Task requirements: Decide whether each of these statements agrees with the note on structuring ML projects. For each one, reply yes or no and quote exactly the words of the note that decide it. (a) The codes in the note are kept unchanged. (b) Trying a smaller network is listed among the ideas to improve ML systems. (c) The note advises spending as much time as possible on one of the listed ideas.

Passage shown:
Start of Block

Note for couse DL 3: Structuring ML Projects

Anh-Thi Dinh
This is my note for the course (Structuring Machine Learning Projects). The codes in this note are rewritten to be more clear and concise.
This course will give you some strategies to help analyze your problem to go in a direction that will help you get better results.

Introduction to ML Strategy

Why ML strategy?

  • "ML strategy" = How to structure your ML project?
  • Ideas to improve your ML systems:
      1. Collect more data.
      1. Collect more diverse training set.
      1. Train algorithm longer with gradient descent.
      1. Try different optimization algorithm (e.g. Adam).
      1. Try bigger network.
      1. Try smaller network.
      1. Try dropout.
      1. Add L2 regularization.
      1. Change network architecture (activation functions, # of hidden units, etc.)
  • However, don't spend too much time to do one of above things, we need to go right direction!

End of Block

The data:
Start of Block

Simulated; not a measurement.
{"formula": "C14H8S4", "space_group": "Cc", "property": "orbital make-up of the electronic states", "method": {"name": "r²SCAN+rVV10, with Löwdin's projections of the states", "program": "our DFT code", "known_error": "In our tests on 61 crystals, our DFT code and VASP agreed within 0.05 eV on a centre and 1 point on a share nine times in ten, but another choice of orbitals often changes a share by 10 to 60% of itself, and typically moves a centre by 0.1 eV, or by 0.3 for an early metal's d and 0.7 for a metal's p."}, "notes": ["Our DFT code projects the states on free atoms' orbitals, made orthogonal by Löwdin's method, and our own script averages over energy, so counts and shares are approximate.", "A shell's centre is the mean energy of the middle 80% of its filled states, over all its element's atoms, and its marks are the means around their 10% and 90% points. Its count includes its share of the bonds, so a formally empty shell has one too.", "Energies are from the valence-band top, and states are counted down to −12 eV, or −17 for C 2p and S 3p. A shell may have gaps between its marks, so its centre is a mean and needn't be a level. Weight in a distant band can pull a mark far out, and the centre too.", "The shares of the highest filled and the lowest empty state are means over any states that are degenerate with them. Those within 0.3 eV can differ, since a flatter band nearby can outweigh that state.", "The rest of the states lies in shells that aren't named, such as most elements' outer s, or in no orbital, as between the atoms.", "The remaining notes are on the crystal's structure and ground state.", "In a crystal of molecules, the gap in r²SCAN+rVV10 was typically 35 to 45% narrower than by G₀W₀ in our tests."], "structure": {"cell": {"a": 15.15, "b": 11.358, "c": 7.718, "beta": 112.62}, "sites": [["C", "4a", 0, 0.0125, 0], ["C", "4a", 0.0096, 0.4248, 0.5341], ["C", "4a", 0.0263, 0.3132, 0.6181], ["C", "4a", 0.0313, 0.2395, 0.1539], ["C", "4a", 0.0898, 0.0647, 0.0547], ["C", "4a", 0.1054, 0.1774, 0.1313], ["C", "4a", 0.1823, 0.3693, 0.5737], ["C", "4a", 0.268, 0.366, 0.5576], ["C", "4a", 0.3487, 0.0802, 0.0201], ["C", "4a", 0.3652, 0.1909, 0.1037], ["C", "4a", 0.4209, 0.0215, 0.9859], ["C", "4a", 0.426, 0.4264, 0.5245], ["C", "4a", 0.4418, 0.3126, 0.6009], ["C", "4a", 0.4542, 0.2443, 0.1547], ["H", "4a", 0.0437, 0.3271, 0.2142], ["H", "4a", 0.1473, 0.0155, 0.038], ["H", "4a", 0.1753, 0.2181, 0.1755], ["H", "4a", 0.2792, 0.0387, 0.9793], ["H", "4a", 0.3087, 0.2376, 0.1283], ["H", "4a", 0.408, 0.0642, 0.4193], ["H", "4a", 0.4673, 0.33, 0.2214], ["H", "4a", 0.4881, 0.4247, 0.9405], ["S", "4a", 0.1063, 0.4917, 0.5025], ["S", "4a", 0.1414, 0.2557, 0.6781], ["S", "4a", 0.3116, 0.4847, 0.4681], ["S", "4a", 0.3447, 0.2441, 0.6284]], "relaxed_in": "r²SCAN+rVV10", "starting_structure": "a measured one from the Crystallography Open Database"}, "values": {"filled_shells": {"C 2p": {"electrons_per_atom": 3.1, "centre_eV": null, "lower_mark_eV": null, "upper_mark_eV": -2.5}, "H 1s": {"electrons_per_atom": 0.7, "centre_eV": -7.12, "lower_mark_eV": -11.1, "upper_mark_eV": -4.6}, "S 3p": {"electrons_per_atom": 3.9, "centre_eV": -4.79, "lower_mark_eV": -9.1, "upper_mark_eV": -1.3}}, "shares_within_0.3_eV_of_the_valence_band_top_percent": {"S 3p": 57, "C 2p": 40, "the rest": 2}, "shares_within_0.3_eV_of_the_conduction_band_bottom_percent": {"S 3p": 38, "C 2p": 31, "H 1s": 3, "the rest": 28}, "shares_of_the_highest_filled_state_percent": {"S 3p": 56, "C 2p": 42, "the rest": 2}, "shares_of_the_lowest_empty_state_percent": {"S 3p": 35, "C 2p": 34, "H 1s": 3, "the rest": 27}}, "ground_state": {"method": "r²SCAN+rVV10", "program": "our DFT code", "energy_above_hull_meV_per_atom": 199, "magnetic_order": "none"}, "notes_on_the_results": {"notes": ["Part of C 2p lies far down, among the s bands, which pull its lower mark down to −13.0 eV, and can pull its centre too, which comes out at −6.71 eV, so neither is given as a value.", "The remaining notes are on the crystal's structure and ground state.", "Its volume ends 6% smaller than in the measured structure from which it began. The calculation leaves out thermal and zero-point expansion."]}, "run_times": {"this_property": ["Our DFT code, r²SCAN+rVV10 single point with density of states (52 atoms, 36 k-points, 392-point k-mesh for the density of states): 3.0 min on 16 vCPUs (AMD EPYC)."]}}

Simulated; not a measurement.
{"formula": "Ca8Pd3Pt2", "space_group": "Cmmm", "property": "optical response and colour of a metal", "method": {"name": "r²SCAN", "program": "dft", "known_error": "In our tests on 21 metals, its reflectance near 633 nm missed the measured one by 4 percentage points in the median, but by 19 to 28 in copper, TiN and AuAl₂, and in an earlier test by 38 in VN."}, "notes": ["The spectrum is that of independent particles, without local fields or spin–orbit coupling. The free electrons' damping isn't calculated, but taken as 0.1 eV. The transitions between bands are smeared by 0.1 eV, and their lifetimes, which would smooth peaks and dips, are left out.", "A reflectance is a flat surface's at normal incidence, and the colour is that of its mirror reflection in daylight. They and ε are means over polarisations. The film is free-standing and has that mean ε, and the sunlight is AM1.5G. The sphere is far smaller than the wavelength, and a value for a range is a mean over photon energy.", "The lowest plasmon is taken as the first energy at which ε₁ rises through zero with an ε₂ under 2, or under 5 if that zero is sharp. The strongest peak of energy loss can lie far higher. Over 8 eV ε₁ often grazes zero, so the plasmon can be many eV wide, and another zero could have counted. Its energy hasn't been tested against measurement."], "structure": {"cell": {"a": 9.863, "b": 13.97, "c": 4.924}, "sites": [["Ca", "4i", 0, 0.1261, 0], ["Ca", "4i", 0, 0.3736, 0], ["Ca", "8q", 0.2497, 0.1261, 0.5], ["Pd", "2c", 0.5, 0, 0.5], ["Pd", "4g", 0.2554, 0, 0], ["Pt", "4j", 0, 0.2507, 0.5]], "relaxed_in": "r²SCAN", "starting_structure": "a calculated one from the Alexandria database"}, "values": {"unscreened_plasma_energy_of_free_electrons_eV": 2.53, "least_unscreened_plasma_energy_over_polarisations_eV": 2.3, "polarisation_of_plasmon_and_onset": "along c", "lowest_plasmon_eV": 9.56, "interband_onset_eV": null, "reflectance_percent": {"450 nm": 53, "550 nm": 63, "633 nm": 64, "650 nm": 65}, "permittivity_at_633_nm": {"ε1": -9.2, "ε2": 13}, "interband_ε2": {"0.5 eV": 29, "0.75 eV": 34, "1 eV": 35, "1.25 eV": 35, "1.5 eV": 27, "2 eV": 12, "3 eV": 4.1, "5 eV": 3.9}, "plasmonic_quality_−ε1/ε2_at_633_nm": 0.7, "colour_CIELAB": {"L*": 83, "a*": -3, "b*": 9, "C*": 9}, "sunlight_absorbed_by_an_opaque_piece_percent": 40, "daylight_through_a_10_nm_film_percent": 38, "width_of_hyperbolic_range_eV": 0.0, "absorption_of_a_small_sphere_in_water_um2_per_um3": {"400 to 700 nm": 39, "700 to 1350 nm": 4.9}, "mean_interband_ε2_from_800_to_2500_nm": 33}, "ground_state": {"method": "r²SCAN", "program": "dft", "energy_above_hull_meV_per_atom": 36, "magnetic_order": "none"}, "notes_on_the_results": {"notes": ["The free electrons' plasma energy is 2.53 eV (2.6 along a, 2.3 along b and 2.7 along c). The plasmon is given for light polarised along c, where the crystal conducts best. That polarisation's ε₁ first rises through zero at 0.48 eV, but with an ε₂ of 34 that is too damped to count as a plasmon. The lowest zero that is sharp, or has little loss, is the plasmon at 9.56 eV. By axis, the lowest plasmons are: none under 8 eV (a zero at 0.47 eV is too damped) along a, 4.58 eV (a zero at 0.49 eV is too damped) along b and none under 8 eV (a zero at 0.48 eV is too damped) along c.", "Up to 8 eV, the mean ε₂ of the transitions between bands has local peaks of 36 at 0.9 eV, 5.0 at 4.0 eV and 4.8 at 6.6 eV. For light polarised along c, the ε₂ of the transitions between bands is already over 1 at 0.3 eV, the lowest energy that is looked at, so no onset is given. A clear window, in which it stays under 1 just above the plasmon, is looked for only where the plasmon lies under 5 eV.", "At 633 nm, depending on the polarisation, it reflects 66% along a, 62% along b and 66% along c, a contrast of 4 points.", "Between 0.5 and 5 eV, a small sphere of it in water absorbs with its most prominent peak at 3.12 eV, where its cross-section for each volume is 73 μm² per μm³ and ε is −2.4 + 3.8i for the polarisation that absorbs most. The sphere's plasmon needs ε₁ near −3.5 and a small ε₂.", "From 5.85 eV to 6.05 eV, ε₁ is negative for one polarisation and positive for another, and that is the widest of several such stretches. But to count as hyperbolic it has to be larger in size than ε₂ in both, and no such range is 0.05 eV wide. Within that stretch it comes nearest at 5.97 eV, where ε is 0.17 + 4.5i along a, 0.25 + 4.6i along b and −0.23 + 4.4i along c."]}, "run_times": {"this_property": ["r²SCAN single point with independent-particle optics (13 atoms, 225 k-points, 246 bands, k·p interpolation between the k-points): 4.6 min on 4 vCPUs (AMD EPYC)."]}}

End of Block

Task solution:
(a) No: "The codes in this note are rewritten to be more clear and concise."
(b) Yes: "Try smaller network."
(c) No: "don't spend too much time to do one of above things"